No packaged download yet (although you’ll see there’s a spot to put a link to one as soon as I’m ready). But if you want to play around with it I’m sure most of you can figure out where the various bits are and how to download them.

So give it a go. Put it through its paces. Let me know what you think or what you experience.

Screen Readers and Source Ordering

Allow me to share with you this link to Web Usability a web site in Australia devoted to, well, web usability.

Anyways, I’ve been working on a redesign for Bridgewater State College and the roll-out happens two weeks from today. Of course I’ll be tweaking the hell out of it every day up until launch because… well nothing’s ever really finished when it comes to a web site, is it?

We started taking feedback on the design based on a preview that’s available to anyone browsing from on-campus. The topic of accessibility came up from one user’s comments with regards to screen readers and so I set about revisiting some concepts I had developed early on for the design when it comes to screen readers.

First thing’s first: “skip links” (skip to nav, skip to content) that are hidden with screen media only stylesheets DO NOT NECESSARILY WORK. As it turns out screen readers do.. amazingly… just that. They read the screen. So if your user has, say, IE 7 or Firefox rendering the page, those screen media elements are being applied and the skip links are hidden.

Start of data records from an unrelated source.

According to ML-DFT-r2SCAN, CdZrSO₆ (P3̄1c, #163) has a Δn of 0.203.
At the ML-r2SCAN+U shifted to the HSE06 gap level, GdGaGeO₄ (P4̄, #81) shows a birefringence Δn at long wavelengths of 0.046.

Estimates, from a fitted model

# ML-estimated formation enthalpy [eV/atom]; ML-estimated average volume per atom [Å³]
Th5Si3 | -0.72, 25.9
ThFe2O5 | -2.60, 12.59
NpBr5 | -1.34, 33.4
NpGe | -0.53, 22.7
Y6Th5Al3Au4 | -0.58, 26.5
Neural-network predictions for possibly hypothetical materials

formula  symmetry  case  theory  formation energy [eV]
Ba2CuSi2Se7  P-421m  neutral Ba vacancy, Ba-rich  ML-r2SCAN+U  6.92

Estimates, from a fitted model

Columns: ML-estimated highest Γ-point phonon frequency [cm-1]; ML-estimated thermal conductivity [W/(m K)]; ML-estimated bulk modulus [GPa]
K0.06Rb0.94F = 189 1.52 27.7
KNb3CuO9 (P2_12_12_1) = 929 1.83 89
Ba3.98Sr0.02Ga2O7 = 686 1.62 81
Sr2CuO2F2 = 529 4.18 94
Al3Ag10PS12 = 536 0.339 54
Sr3AlHO4 = 1171 1.86 88
TmSrO3 = 652 3.10 120
CoH16C4Br4N2 = 3162 1.42 13.3
ErS3Fe = 364 1.71 76
MnAsSe3 = 292 3.41 32.6
K3EuC3O9 = 1469 2.68 42.9
AlCuSb2 = 273 30.7 64
ErAsSe = 225 2.51 88
Hg0.96Cd0.04Se = 168 1.00 54
AlCuAsS5 = 480 1.83 36.9
GdSiSb = 328 10.2 76
Cs2Se2 = 212 0.69 13.7
LiBr0.9Cl0.1 = 202 1.27 27.3
CsK3Cr2O8 = 949 1.47 27.2
Sr2VO4F = 916 2.20 71
Be0.9Zn0.1Al1.9917Cr0.0067Fe0.0016O4 = 922 17.8 237
Eu2SrCoO6 = 630 3.31 134
KAlS2 = 500 2.34 26.9
Ca3O23P8 = 1258 2.89 55
H5SeN = 3041 1.91 12.6
Ca5P4 = 358 2.51 55
Cs2NaY0.98Cr0.02Cl6 = 283 0.81 20.7
Re2Cr3C (P4132) = 554 6.4 309
K0.99Rb0.01NaTe = 172 1.34 18.7
Rb2Si0.8Ge0.2F6 = 745 1.32 21.4
Ca3Ta6Si4O26 (P-62m) = 1141 2.66 93
SrHf2(BO4)2 = 1263 2.90 122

Specialty applications that browse websites for visually impaired users will probably pick these links up, but the point is not all screen readers will!

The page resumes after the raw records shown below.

amorphous Zr75Ca15As10 oxide / ML-r2SCAN+rVV10 (remark: a learned potential made the glass) / density 5.03 g/cm³
amorphous aluminum barium oxynitride (Ba/(Al+Ba) = 0.12, N/(N+O) = 0.43) / ML-r2SCAN+rVV10 (remark: a learned potential made the glass) / density 3.53 g/cm³
amorphous Mo0.72Ca0.28 alloy / ML-r2SCAN (remark: a learned potential made the glass) / density 6.00 g/cm³
a-In0.7Zn0.14Sn0.09Ga0.07O1.48 / ML-r2SCAN+rVV10 (remark: a learned potential made the glass) / density 6.65 g/cm³
amorphous W35C26P23Zr16 / ML-r2SCAN (remark: a learned potential made the glass) / density 10.31 g/cm³
a-Se-As (40 at.% As, balance Se) / ML-r2SCAN+rVV10 (remark: a learned potential made the glass) / density 4.41 g/cm³
amorphous La64Si29Ga7 oxide / ML-r2SCAN+rVV10 (remark: a learned potential made the glass) / density 5.35 g/cm³
a-Ge0.07Si0.5Se0.43 / ML-r2SCAN+rVV10 (remark: a learned potential made the glass) / density 3.38 g/cm³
Within ML-r2SCAN, CaAmRuO5 [No. 55] (at 300 kelvin) is found to have a tunnelling contribution as a percentage of thermal conductivity of 15.6.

Properties predicted by machine learning for real and hypothetical materials (not simulated directly).

We ran ML-r2SCAN on amorphous Al49Bi48Ca3 oxide (remark: a learned potential made the glass) and found that its static dielectric constant ε0 is 17.

We ran ML-r2SCAN on Y4VIrAuO12 (Cm) and found that its formation energy from the elements is -2.7 eV/atom.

# Output of a DFT surrogate for known or invented materials (not first-principles results)

Tc6RhAu in Pm-3, (201) surface
functional: ML-r2SCAN
surface energy: 2.55 J/m²

Ca2Cu(OH)6 in P21/c
functional: ML-r2SCAN+U, with HSE06's ε∞
static dielectric constant: 10.8

CaZn(SnO3)2 in R-3, no. 148, calcium self-interstitial (Ca_i)
functional: ML-DD-RSH-CAM
remark: further charges may be stable
transition level above valence band (+1/0): 5.61 eV

Cd3Rh/a-ZrO2 interface
functional: ML-r2SCAN
remark: a learned potential made the glass
unrelaxed work of separation: 0.65 J/m²

Ba2MgZn4F14 in C2/m, no. 12
functional: ML-HSE06
predicted band gap: 6.98 eV

Gd3CrO6 in R-3, no. 148
functional: ML-r2SCAN
remark: without LO-TO splitting
highest zone-center phonon frequency: 625 cm⁻¹

InSb3 in R-3m, no. 166
functional: ML-r2SCAN+rVV10
shear modulus: 18.3 GPa

amorphous Te28Ge16In3Se53
functional: an ML model of a learned potential
density: 4.61 g/cm³

KInAs4 in Fdd2, no. 43, arsenic self-interstitial (As_i)
functional: ML-HSE06
remark: further charges may be stable
transition level above valence band (+1/0): 0.66 eV

PdAg4Au5 in Amm2, no. 38, (0 1 0) slab
functional: ML-r2SCAN
adsorption energy of CO by r2SCAN: -0.80 eV

FeAs in P-6m2, (21-31) surface
functional: ML-r2SCAN
surface energy: 1.07 J/m²

amorphous Al41Y23La20Ti16 oxide
functional: ML-r2SCAN
remark: a learned potential made the glass
formation energy: -3.40 eV/atom

ScCo in contact with Si(001), with interfacial Cl
functional: ML-r2SCAN with HSE06 band edges
remark: this method failed a lab check
electron barrier: 0.24 eV

Lu2Ni3Si5 in Ibam, no. 72
functional: ML-r2SCAN
formation energy: -0.76 eV per atom

Zn3ZrHf2N6 in Cc, no. 9
functional: ML-r2SCANh
remark: without LO-TO splitting
highest zone-center phonon frequency: 746 cm⁻¹

ZnFeHf2O6 in C2/c
functional: ML-r2SCAN+U
formation energy: -2.89 eV per atom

ML estimates for materials that may not exist

Task: estimate the ML-r2SCAN result for the (001) facet of O4SeSi in P21/c.
Answer: ionization energy 7.06 eV

Q: What does ML-HSE06 give for La3O14PdSc5 in P321?
A: The predicted band gap is 3.79 eV.

Task: estimate the ML-r2SCAN+rVV10 with HSE06 band edges result for rock-salt MgO(100) contacted by bcc Ta(110) (remark: this method failed a lab check).
Answer: electron barrier 2.59 eV

Task: estimate the ML-HSE06, on the structure from r2SCAN+U result for CaFeLaMoO6 in Pc.
Answer: electronic permittivity 6.18

Q: What does ML-r2SCAN+rVV10 give for monolayer SnSe on PdBi2?
A: The unrelaxed work of separation is 0.46 J/m².

Q: What does ML-HSE06 give for MnO7P2Rb in P-1?
A: The predicted band gap is 3.19 eV.

Task: estimate the ML-r2SCAN result for Sr3NiCu in P21/m.
Answer: predicted band gap 0.00 eV

Q: What does ML-r2SCAN give for AlGa2Si3 in Ibam?
A: The shear modulus is 35.9 GPa.

Task: estimate the ML-r2SCAN result for As2HgO8Zr in C2/m.
Answer: predicted band gap 3.49 eV

Q: What does ML-r2SCAN give for AuLaPtY in Amm2?
A: The plasma frequency is 4.06 eV.

Task: estimate the ML-r2SCAN+rVV10 with HSE06 band edges result for Pt(111) deposited on orthorhombic perovskite-type YAlO3(001).
Answer: electron barrier 4.23 eV

Q: What does ML-HSE06 give for a missing As atom (V_As) in AsCdPSn in Cc (remark: further charges may be stable)?
A: The transition level above valence band (+1/0) is 0.50 eV.

Q: What does ML-r2SCAN+rVV10 give for the monoclinic CoGe(110)/tetragonal Ga2Te5(100) interface (remark: this method failed a lab check)?
A: The work of separation is 1.54 J/m².

Task: estimate the ML-r2SCAN result for the (0001) facet of Ga2Ni3Zn in P-6m2.
Answer: work function 4.52 eV

Q: What does ML-r2SCAN0 give for Cs2F8PaTl in I-4m2 (remark: without LO-TO splitting)?
A: The highest zone-center phonon is 518 cm⁻¹.

Q: What does an ML model of a learned potential give for amorphous Sb21Ge15Si11Te47Se6?
A: The density is 5.18 g/cm³.

Task: estimate the ML-r2SCAN result for the (01-1) facet of C14H15NOS in P-1 (from the bulk band edges).
Answer: ionization energy 5.15 eV

Task: estimate the ML-r2SCAN result for the (101) surface of Zn2P4PdO14 in P21.
Answer: ionization energy 7.79 eV

Task: estimate the ML-r2SCAN+U and HSE06 result for O5Ti2Zr in Cmcm.
Answer: static dielectric constant 15.3

Task: estimate the ML-r2SCAN result for LaBiAl2S6 in Pmn21.
Answer: predicted band gap 2.35 eV

Q: What does ML-r2SCAN give for ordered Ba0.5Sr0.5Te in R3m?
A: The mean lattice thermal conductivity with one isotope of each element at 300 K by the Boltzmann equation in r2SCAN is 3.9 W/(m K).

Task: estimate the ML-r2SCAN result for 55SiO2-19.4La2O3-20HfO2-5.6In2O3 glass (mol%) (remark: a learned potential made the glass).
Answer: static dielectric constant 13.0

Q: What does ML-r2SCAN+rVV10 give for amorphous Al56Sb44 oxide (remark: a learned potential made the glass)?
A: The density is 4.73 g/cm³.

Task: estimate the ML-r2SCAN result for 47ZnO-27SnO2-26SiO2 glass (mol%) (remark: a learned potential made the glass).
Answer: static dielectric constant 10.9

The result is to either show these links or make sure your site is easy to navigate for blind users. A simple test here is to just use the tab key and see in what order links are accessed.

Originally the layout I had designed was source-ordered. But after this simple tab-test I found that the navigation elements were the last thing to be accessed. This means a user with a screen reader and Firefox wouldn’t see the navigational elements of the website until they got to the very end. Not at all a good thing.

So I’ve removed the source ordering. And, honestly, doing that feels better from a semantic standpoint as well. Index before content – like books.

Yes, I could have used the TABINDEX property, but it just wouldn’t be feasible with how the template is used and how department managers update the web site.

Anyways, the point here is that source-ordered layouts might not be the most accessible thing in the world.

CSS-based drop-down menus are another problem. Try accessing your drop-down menu using just your tab key. YOU CAN’T! Unless your mouse is set to automatically position itself over a link you’ve selected using tab the link never enters the hover state and so all those :HOVER pseudoclass rules are ignored.

What about :FOCUS?

That works, for the first link. You tab over to the link and you see the drop-down menu. But as soon as you hit tab again to go to the first link in the sub-menu your menu disappears. Why? Because the link no longer has focus, a sub-menu link does. And, unlike with :HOVER, if you use :FOCUS on a block element and one of its children has focus, that parent block element, for whatever reason, is not considered to have focus.

This, I think, is a major flaw with current web browsers. If a child element has focus, so should its parent. Just like :HOVER. If this were how browsers worked then using :FOCUS would make CSS-based drop-down menus accessible for blind users with screen readers.

For now I have two options. Either display content in the drop-down menus outside of the menu or make sure each sub-menu option is accessible through the page its parent links to.